WORK ORDER: Please copy every line with the string "barrier" from the entries below.

***** DATASET EXCERPTS *****

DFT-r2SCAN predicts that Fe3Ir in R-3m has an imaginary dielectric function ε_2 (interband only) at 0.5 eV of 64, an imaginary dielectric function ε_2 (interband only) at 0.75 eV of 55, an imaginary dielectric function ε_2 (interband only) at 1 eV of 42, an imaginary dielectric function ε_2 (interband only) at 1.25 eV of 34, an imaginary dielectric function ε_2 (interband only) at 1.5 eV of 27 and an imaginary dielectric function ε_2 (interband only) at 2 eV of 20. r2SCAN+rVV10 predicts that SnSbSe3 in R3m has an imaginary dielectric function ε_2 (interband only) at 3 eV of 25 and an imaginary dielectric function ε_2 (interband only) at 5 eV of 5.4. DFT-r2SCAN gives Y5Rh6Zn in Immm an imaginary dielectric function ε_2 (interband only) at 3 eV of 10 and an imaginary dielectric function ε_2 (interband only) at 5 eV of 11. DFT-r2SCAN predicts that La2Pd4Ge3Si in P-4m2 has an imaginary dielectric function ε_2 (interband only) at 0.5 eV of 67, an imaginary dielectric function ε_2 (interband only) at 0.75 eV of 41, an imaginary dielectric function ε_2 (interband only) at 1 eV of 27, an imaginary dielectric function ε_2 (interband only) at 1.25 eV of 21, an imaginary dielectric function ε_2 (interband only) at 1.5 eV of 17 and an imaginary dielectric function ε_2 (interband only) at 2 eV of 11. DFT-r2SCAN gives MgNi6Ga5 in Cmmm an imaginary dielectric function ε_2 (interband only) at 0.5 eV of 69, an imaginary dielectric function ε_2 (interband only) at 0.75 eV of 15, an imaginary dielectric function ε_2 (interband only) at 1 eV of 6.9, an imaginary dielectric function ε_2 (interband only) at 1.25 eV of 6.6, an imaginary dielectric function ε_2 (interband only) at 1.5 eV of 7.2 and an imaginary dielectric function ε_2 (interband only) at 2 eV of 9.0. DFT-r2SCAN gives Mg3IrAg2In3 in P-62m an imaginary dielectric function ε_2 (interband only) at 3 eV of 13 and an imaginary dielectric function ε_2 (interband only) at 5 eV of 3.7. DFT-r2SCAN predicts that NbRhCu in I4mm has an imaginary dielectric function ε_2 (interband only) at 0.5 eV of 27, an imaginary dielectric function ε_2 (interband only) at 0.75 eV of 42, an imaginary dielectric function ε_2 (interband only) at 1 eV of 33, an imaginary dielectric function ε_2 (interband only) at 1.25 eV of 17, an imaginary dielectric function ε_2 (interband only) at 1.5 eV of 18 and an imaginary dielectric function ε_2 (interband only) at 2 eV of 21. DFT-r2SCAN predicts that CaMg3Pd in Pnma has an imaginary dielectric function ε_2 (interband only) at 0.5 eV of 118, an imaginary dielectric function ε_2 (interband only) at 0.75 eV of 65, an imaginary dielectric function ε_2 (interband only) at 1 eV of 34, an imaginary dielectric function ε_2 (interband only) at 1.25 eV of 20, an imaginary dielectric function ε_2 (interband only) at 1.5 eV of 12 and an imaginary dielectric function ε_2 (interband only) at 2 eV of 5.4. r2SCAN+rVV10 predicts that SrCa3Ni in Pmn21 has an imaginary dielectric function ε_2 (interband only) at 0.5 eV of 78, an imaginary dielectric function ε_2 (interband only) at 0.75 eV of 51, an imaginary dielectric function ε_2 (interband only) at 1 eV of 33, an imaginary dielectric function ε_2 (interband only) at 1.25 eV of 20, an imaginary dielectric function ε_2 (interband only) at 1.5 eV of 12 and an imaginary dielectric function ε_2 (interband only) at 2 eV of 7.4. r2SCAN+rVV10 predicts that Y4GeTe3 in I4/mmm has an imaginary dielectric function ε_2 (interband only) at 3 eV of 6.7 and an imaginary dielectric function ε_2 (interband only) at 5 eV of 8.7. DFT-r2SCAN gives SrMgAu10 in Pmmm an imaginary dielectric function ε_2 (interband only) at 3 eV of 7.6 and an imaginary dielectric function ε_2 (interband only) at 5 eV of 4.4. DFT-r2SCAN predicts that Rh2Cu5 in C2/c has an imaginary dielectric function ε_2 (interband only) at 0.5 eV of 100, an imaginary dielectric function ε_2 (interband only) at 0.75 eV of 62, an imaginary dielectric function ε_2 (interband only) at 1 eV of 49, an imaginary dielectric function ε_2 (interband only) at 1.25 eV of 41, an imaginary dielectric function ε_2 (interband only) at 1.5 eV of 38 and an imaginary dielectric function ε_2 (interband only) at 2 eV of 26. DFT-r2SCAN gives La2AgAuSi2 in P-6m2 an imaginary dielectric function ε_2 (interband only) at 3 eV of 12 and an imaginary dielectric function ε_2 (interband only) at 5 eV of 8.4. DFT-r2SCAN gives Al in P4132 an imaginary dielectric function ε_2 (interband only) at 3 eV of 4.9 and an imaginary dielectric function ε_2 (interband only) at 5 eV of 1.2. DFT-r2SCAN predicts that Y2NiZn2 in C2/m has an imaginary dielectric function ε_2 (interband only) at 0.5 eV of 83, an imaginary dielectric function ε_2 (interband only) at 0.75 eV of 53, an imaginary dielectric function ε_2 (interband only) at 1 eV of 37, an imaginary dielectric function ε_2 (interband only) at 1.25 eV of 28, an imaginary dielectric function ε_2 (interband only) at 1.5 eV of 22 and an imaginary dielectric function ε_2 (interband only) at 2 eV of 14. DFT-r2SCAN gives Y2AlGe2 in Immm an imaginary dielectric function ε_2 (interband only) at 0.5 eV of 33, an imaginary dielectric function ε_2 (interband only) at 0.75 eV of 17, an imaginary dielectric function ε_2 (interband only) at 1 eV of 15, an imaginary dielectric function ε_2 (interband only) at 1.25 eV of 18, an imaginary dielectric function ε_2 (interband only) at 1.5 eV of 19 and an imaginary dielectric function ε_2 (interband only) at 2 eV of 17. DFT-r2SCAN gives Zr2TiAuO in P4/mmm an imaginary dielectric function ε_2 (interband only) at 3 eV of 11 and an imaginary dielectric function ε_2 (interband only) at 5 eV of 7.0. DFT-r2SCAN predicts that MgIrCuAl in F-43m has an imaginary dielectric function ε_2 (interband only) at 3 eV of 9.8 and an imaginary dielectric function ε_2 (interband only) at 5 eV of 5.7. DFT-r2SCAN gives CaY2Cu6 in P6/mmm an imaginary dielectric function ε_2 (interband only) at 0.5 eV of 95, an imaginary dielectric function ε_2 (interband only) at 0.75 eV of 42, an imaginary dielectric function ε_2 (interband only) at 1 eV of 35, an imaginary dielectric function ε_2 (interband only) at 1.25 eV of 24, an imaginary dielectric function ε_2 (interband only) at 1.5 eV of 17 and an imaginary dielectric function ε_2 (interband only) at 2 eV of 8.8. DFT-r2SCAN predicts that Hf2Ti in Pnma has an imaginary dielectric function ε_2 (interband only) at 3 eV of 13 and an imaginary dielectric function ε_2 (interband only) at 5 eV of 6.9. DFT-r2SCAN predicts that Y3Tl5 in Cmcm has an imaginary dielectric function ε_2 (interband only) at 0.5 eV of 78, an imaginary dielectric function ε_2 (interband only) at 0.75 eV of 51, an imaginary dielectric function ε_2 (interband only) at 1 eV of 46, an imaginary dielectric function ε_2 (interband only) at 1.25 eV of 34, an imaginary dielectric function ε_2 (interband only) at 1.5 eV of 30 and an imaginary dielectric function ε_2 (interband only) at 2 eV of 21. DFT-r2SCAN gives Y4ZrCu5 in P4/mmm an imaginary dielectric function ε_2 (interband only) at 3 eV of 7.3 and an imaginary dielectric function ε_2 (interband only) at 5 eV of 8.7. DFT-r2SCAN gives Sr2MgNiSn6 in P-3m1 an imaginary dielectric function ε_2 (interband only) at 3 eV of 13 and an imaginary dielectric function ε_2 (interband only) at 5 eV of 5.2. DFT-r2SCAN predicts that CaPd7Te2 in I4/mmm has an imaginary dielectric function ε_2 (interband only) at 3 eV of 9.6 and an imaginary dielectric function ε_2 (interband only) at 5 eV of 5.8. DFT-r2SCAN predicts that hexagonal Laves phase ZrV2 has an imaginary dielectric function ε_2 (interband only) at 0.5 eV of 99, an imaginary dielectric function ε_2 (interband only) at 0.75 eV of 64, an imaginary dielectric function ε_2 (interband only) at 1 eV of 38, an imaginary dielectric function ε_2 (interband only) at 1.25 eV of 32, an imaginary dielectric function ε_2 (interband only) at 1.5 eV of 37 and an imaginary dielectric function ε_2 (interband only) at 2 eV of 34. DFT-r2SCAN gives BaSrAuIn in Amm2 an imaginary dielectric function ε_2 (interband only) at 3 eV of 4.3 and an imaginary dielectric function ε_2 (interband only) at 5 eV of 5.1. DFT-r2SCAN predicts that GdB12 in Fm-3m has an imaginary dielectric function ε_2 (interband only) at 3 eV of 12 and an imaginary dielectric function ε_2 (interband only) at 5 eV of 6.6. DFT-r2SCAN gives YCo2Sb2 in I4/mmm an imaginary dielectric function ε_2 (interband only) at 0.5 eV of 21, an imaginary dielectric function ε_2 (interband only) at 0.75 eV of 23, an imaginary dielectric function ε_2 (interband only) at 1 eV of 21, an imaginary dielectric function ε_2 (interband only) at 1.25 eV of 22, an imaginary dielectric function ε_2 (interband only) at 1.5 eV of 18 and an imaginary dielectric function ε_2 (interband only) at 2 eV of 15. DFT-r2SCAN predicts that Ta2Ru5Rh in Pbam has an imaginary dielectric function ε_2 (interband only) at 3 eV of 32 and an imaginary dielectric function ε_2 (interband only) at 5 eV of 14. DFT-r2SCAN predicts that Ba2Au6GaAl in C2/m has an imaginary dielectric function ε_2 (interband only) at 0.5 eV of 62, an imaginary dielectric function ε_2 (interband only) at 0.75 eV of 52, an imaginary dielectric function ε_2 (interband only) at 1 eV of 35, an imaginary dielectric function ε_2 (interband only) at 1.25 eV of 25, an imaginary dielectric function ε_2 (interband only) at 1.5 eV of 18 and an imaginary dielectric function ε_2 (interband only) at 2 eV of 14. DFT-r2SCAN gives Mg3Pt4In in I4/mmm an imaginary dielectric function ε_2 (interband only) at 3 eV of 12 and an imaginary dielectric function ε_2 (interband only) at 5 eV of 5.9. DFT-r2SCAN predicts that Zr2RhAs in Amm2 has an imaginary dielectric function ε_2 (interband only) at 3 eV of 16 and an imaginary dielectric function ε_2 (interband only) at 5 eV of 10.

*****
***** DATASET EXCERPTS *****

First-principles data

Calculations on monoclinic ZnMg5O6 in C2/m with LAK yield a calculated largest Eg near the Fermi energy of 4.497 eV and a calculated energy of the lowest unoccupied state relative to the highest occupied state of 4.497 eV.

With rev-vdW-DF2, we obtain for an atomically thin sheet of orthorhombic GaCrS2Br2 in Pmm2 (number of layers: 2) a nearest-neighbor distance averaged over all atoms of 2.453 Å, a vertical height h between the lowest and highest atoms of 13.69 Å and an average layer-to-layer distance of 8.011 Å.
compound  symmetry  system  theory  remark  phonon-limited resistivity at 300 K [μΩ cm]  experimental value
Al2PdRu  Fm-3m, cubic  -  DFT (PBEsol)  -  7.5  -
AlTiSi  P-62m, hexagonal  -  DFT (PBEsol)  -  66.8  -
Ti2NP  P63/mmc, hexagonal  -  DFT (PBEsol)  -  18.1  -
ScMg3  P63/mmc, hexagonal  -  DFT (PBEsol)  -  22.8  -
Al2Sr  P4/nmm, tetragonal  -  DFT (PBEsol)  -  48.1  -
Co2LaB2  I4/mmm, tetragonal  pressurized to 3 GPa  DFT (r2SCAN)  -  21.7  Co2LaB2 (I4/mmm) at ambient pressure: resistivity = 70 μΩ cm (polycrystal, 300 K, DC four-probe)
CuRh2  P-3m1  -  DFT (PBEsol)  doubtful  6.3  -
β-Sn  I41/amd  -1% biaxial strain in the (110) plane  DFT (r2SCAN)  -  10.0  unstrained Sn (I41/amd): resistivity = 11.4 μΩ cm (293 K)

*****
***** DATASET EXCERPTS *****

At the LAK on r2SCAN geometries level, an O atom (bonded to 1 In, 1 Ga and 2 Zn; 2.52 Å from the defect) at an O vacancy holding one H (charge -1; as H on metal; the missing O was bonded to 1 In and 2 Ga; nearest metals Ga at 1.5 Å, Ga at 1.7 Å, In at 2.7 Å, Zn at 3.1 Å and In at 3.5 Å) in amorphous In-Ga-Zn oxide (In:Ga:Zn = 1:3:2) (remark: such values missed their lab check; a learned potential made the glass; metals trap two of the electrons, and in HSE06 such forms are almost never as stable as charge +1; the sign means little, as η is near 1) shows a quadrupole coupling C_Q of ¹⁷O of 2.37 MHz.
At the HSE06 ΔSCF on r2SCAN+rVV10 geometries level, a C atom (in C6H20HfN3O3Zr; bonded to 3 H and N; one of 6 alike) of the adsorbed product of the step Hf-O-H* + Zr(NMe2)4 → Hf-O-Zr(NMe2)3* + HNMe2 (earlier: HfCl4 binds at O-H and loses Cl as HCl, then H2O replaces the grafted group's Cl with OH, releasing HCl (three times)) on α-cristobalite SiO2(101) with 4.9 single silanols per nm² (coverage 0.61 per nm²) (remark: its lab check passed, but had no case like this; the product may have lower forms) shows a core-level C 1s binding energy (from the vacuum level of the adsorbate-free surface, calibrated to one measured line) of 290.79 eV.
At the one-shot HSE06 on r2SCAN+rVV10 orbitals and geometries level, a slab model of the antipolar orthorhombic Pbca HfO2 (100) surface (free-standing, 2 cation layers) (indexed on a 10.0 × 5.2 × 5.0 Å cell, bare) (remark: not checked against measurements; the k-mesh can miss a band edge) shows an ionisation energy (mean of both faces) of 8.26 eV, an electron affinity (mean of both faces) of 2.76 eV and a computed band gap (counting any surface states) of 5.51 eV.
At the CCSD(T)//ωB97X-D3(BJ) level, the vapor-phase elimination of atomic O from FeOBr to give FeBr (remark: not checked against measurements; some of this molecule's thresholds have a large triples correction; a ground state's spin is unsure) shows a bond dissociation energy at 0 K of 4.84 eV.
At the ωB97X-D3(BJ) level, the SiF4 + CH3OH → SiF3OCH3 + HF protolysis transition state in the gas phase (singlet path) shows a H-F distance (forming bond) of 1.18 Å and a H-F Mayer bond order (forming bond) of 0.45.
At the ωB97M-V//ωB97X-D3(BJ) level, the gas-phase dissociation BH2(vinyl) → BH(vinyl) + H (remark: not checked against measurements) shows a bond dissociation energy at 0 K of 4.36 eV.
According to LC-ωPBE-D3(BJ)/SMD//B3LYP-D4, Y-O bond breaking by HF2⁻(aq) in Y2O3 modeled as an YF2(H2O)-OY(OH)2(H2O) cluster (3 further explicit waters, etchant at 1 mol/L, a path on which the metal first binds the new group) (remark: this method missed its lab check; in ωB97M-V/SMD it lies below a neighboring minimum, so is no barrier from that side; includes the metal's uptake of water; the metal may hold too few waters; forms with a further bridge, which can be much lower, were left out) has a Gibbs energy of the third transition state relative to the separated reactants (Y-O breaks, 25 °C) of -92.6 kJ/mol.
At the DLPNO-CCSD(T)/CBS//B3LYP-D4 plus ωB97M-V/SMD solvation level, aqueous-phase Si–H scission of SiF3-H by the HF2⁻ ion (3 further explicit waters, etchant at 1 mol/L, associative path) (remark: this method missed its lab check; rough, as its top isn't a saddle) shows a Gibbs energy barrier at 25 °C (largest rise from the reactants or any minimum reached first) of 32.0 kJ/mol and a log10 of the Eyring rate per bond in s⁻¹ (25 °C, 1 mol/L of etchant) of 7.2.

*****

ANSWER BOX:
According to LC-ωPBE-D3(BJ)/SMD//B3LYP-D4, Y-O bond breaking by HF2⁻(aq) in Y2O3 modeled as an YF2(H2O)-OY(OH)2(H2O) cluster (3 further explicit waters, etchant at 1 mol/L, a path on which the metal first binds the new group) (remark: this method missed its lab check; in ωB97M-V/SMD it lies below a neighboring minimum, so is no barrier from that side; includes the metal's uptake of water; the metal may hold too few waters; forms with a further bridge, which can be much lower, were left out) has a Gibbs energy of the third transition state relative to the separated reactants (Y-O breaks, 25 °C) of -92.6 kJ/mol.
At the DLPNO-CCSD(T)/CBS//B3LYP-D4 plus ωB97M-V/SMD solvation level, aqueous-phase Si–H scission of SiF3-H by the HF2⁻ ion (3 further explicit waters, etchant at 1 mol/L, associative path) (remark: this method missed its lab check; rough, as its top isn't a saddle) shows a Gibbs energy barrier at 25 °C (largest rise from the reactants or any minimum reached first) of 32.0 kJ/mol and a log10 of the Eyring rate per bond in s⁻¹ (25 °C, 1 mol/L of etchant) of 7.2.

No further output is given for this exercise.